Table of Contents

Scale-Out Processors

Monday Oct. 8, 2012
CIC Panther Hollow Room
10:00am

Boris Grot (EPFL)

Abstract

A growing number of today’s most relevant applications are served online and run in large-scale datacenters characterized by thousands of servers and multi-megawatt power budgets. As Dennard scaling comes to a halt, experts are projecting exponential growth in datacenter power and performance requirements in the coming decade, driven by the rising popularity of the online service model.

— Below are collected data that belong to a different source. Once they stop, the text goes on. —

Si 11.528 -7.323 10.744
C 11.508 -5.46 10.737
Si 8.022 -4.868 10.711
C 8.059 -3.007 10.651
C 21.686 -0.292 10.733
Si 30.207 0.554 10.709
C 8.797 2.082 10.658
Si 7.065 5.295 10.743
C 20.235 -17.978 10.764
C 22.121 -15.463 10.76
C 16.807 -15.433 10.763
Si 18.589 -14.807 10.764
Si 23.922 -14.848 10.753
C 13.321 -12.892 10.763
C 18.624 -12.913 10.762
C 23.954 -12.937 10.752
Si 16.858 -12.28 10.763
Si 22.18 -12.294 10.758
C 11.549 -10.413 10.758
C 16.859 -10.398 10.762
C 22.191 -10.393 10.76
C 27.539 -10.408 10.755
Si 9.773 -9.809 10.753
Si 15.084 -9.775 10.76
Si 20.409 -9.761 10.761
Si 25.761 -9.754 10.758
C 15.062 -7.892 10.759
C 20.393 -7.86 10.762
C 25.761 -7.828 10.763
Si 16.823 -7.257 10.761
Si 22.169 -7.224 10.762
Si 27.544 -7.18 10.768
C 6.259 -5.463 10.752
C 16.771 -5.372 10.764
C 22.124 -5.325 10.763
C 27.534 -5.239 10.78
Si 13.248 -4.799 10.758
Si 18.524 -4.727 10.764
Si 23.9 -4.67 10.761
Si 29.339 -4.606 10.767
C 2.894 -2.865 10.777
C 13.182 -2.919 10.767
C 18.409 -2.834 10.767
C 23.806 -2.765 10.752
C 29.338 -2.617 10.767
Si 11.415 -2.365 10.781
Si 6.379 -2.299 10.764
Si 16.608 -2.217 10.771
Si 21.942 -2.173 10.756
Si 33.137 -2.179 10.768
Si 27.367 -2.073 10.822
C 6.596 -0.403 10.843
C 1.364 -0.317 10.798
C 16.402 -0.331 10.778
C 33.371 -0.281 10.766
Si 3.185 0.298 10.823
Si 14.592 0.287 10.795
Si 19.882 0.329 10.755
Si 35.176 0.339 10.775
Si 25.064 0.387 10.764
C 3.371 2.189 10.791
C 14.396 2.18 10.777
C 19.715 2.221 10.77
C 24.946 2.285 10.786
C 30.143 2.376 10.779
Si 10.683 2.685 10.753
Si 5.205 2.783 10.784
Si 16.158 2.825 10.775
Si 21.454 2.868 10.771
Si 31.91 2.947 10.776
Si 26.653 2.975 10.839
C 10.655 4.621 10.765
C 5.258 4.688 10.771
C 16.07 4.715 10.774
C 21.39 4.752 10.774
C 26.659 4.829 10.801
C 31.939 4.807 10.777
Si 12.452 5.296 10.771
Si 17.837 5.358 10.774
Si 23.134 5.419 10.781
Si 28.422 5.444 10.789
C 7.081 7.223 10.759
C 12.435 7.217 10.773
C 17.798 7.252 10.775
C 23.113 7.291 10.778
C 28.425 7.31 10.778
Si 10.653 7.855 10.769
Si 16.013 7.871 10.774
Si 21.337 7.892 10.776
Si 26.65 7.914 10.781
C 10.658 9.775 10.774
C 16.007 9.766 10.776
C 21.327 9.767 10.774
C 26.644 9.772 10.771
Si 14.23 10.404 10.776
Si 19.557 10.397 10.776
Si 24.868 10.385 10.772
C 14.252 12.313 10.778
C 19.572 12.287 10.777
C 24.868 12.254 10.767
Si 16.043 12.93 10.779
Si 21.348 12.898 10.775
C 16.098 14.825 10.782
C 21.39 14.779 10.777
Si 17.896 15.45 10.782
C 18.007 17.349 10.789
Si 16.259 17.994 10.787
C 26.839 -0.235 10.922
C 11.025 -0.535 10.991
C 9.483 -0.555 11.668
Si 7.955 2.723 12.246
C 24.212 -0.265 12.267
C 30.706 -0.229 12.283
Si 0.508 0.323 12.325
Si 17.235 0.311 12.32
Si 22.469 0.352 12.287
Si 32.557 0.372 12.31
C 6.101 2.141 12.339
C 11.688 2.121 12.296
C 17.064 2.204 12.316
C 22.338 2.247 12.306
C 32.708 2.258 12.316
Si 2.49 2.835 12.324
Si 13.463 2.795 12.307
Si 18.819 2.842 12.313
Si 24.053 2.937 12.311
Si 29.265 2.945 12.342
Si 34.495 2.872 12.318
C 7.959 4.646 12.281
C 13.381 4.689 12.31
C 18.738 4.729 12.313
C 24.024 4.803 12.313
C 29.293 4.812 12.324
Si 9.76 5.283 12.299
Si 15.158 5.339 12.311
Si 20.496 5.374 12.314
Si 25.777 5.443 12.336
Si 31.063 5.426 12.319
C 9.759 7.212 12.307
C 15.123 7.241 12.312
C 20.462 7.262 12.315
C 25.768 7.307 12.321
Si 7.979 7.863 12.302
Si 13.334 7.86 12.31
Si 18.681 7.879 12.314
Si 23.991 7.904 12.317
Si 29.31 7.919 12.315
C 13.334 9.766 12.313
C 18.672 9.766 12.315
C 23.984 9.769 12.312
Si 11.556 10.414 12.314
Si 16.898 10.399 12.315
Si 22.211 10.391 12.313
C 11.575 12.334 12.318
C 16.92 12.298 12.318
C 22.218 12.27 12.313
Si 13.371 12.947 12.319
Si 18.701 12.918 12.317
Si 23.992 12.866 12.308
C 13.42 14.848 12.323
C 18.756 14.809 12.32
Si 20.542 15.43 12.319
Si 15.23 15.464 12.322
C 15.34 17.364 12.326
Si 18.918 17.98 12.331
C 27.513 2.35 12.375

To efficiently meet the computing needs in the post-Dennard era, datacenters will rely on a new form of ISA – Integration, Specialization, and Approximation.
As a first step toward this post-Dennard ISA, we have developed Scale-Out Processors – a processor design methodology that maximizes performance per TCO on scale-out workloads running in large-scale datacenters. Using a metric of performance density, our methodology facilitates the design of optimal configurations, called pods, of cores, caches, and interconnect. Each pod is a stand-alone server-on-chip, a feature that avoids the expense and complexity of global (i.e., inter-pod) interconnect and coherence. As I will demonstrate, Scale-Out Processors yield higher performance, lower TCO, and better technology scalability over existing design alternatives.

Bio

Boris Grot is a post-doctoral researcher in the Parallel Systems Architecture Lab at EPFL. His research focuses on improving the efficiency of large-scale datacenters through advancements to server processor architectures, memory systems, and interconnects. Grot received his PhD in Computer Science from The University of Texas at Austin in 2011. His thesis addressed challenges of scalability and quality-of-service in on-chip networks of highly-integrated processor chips.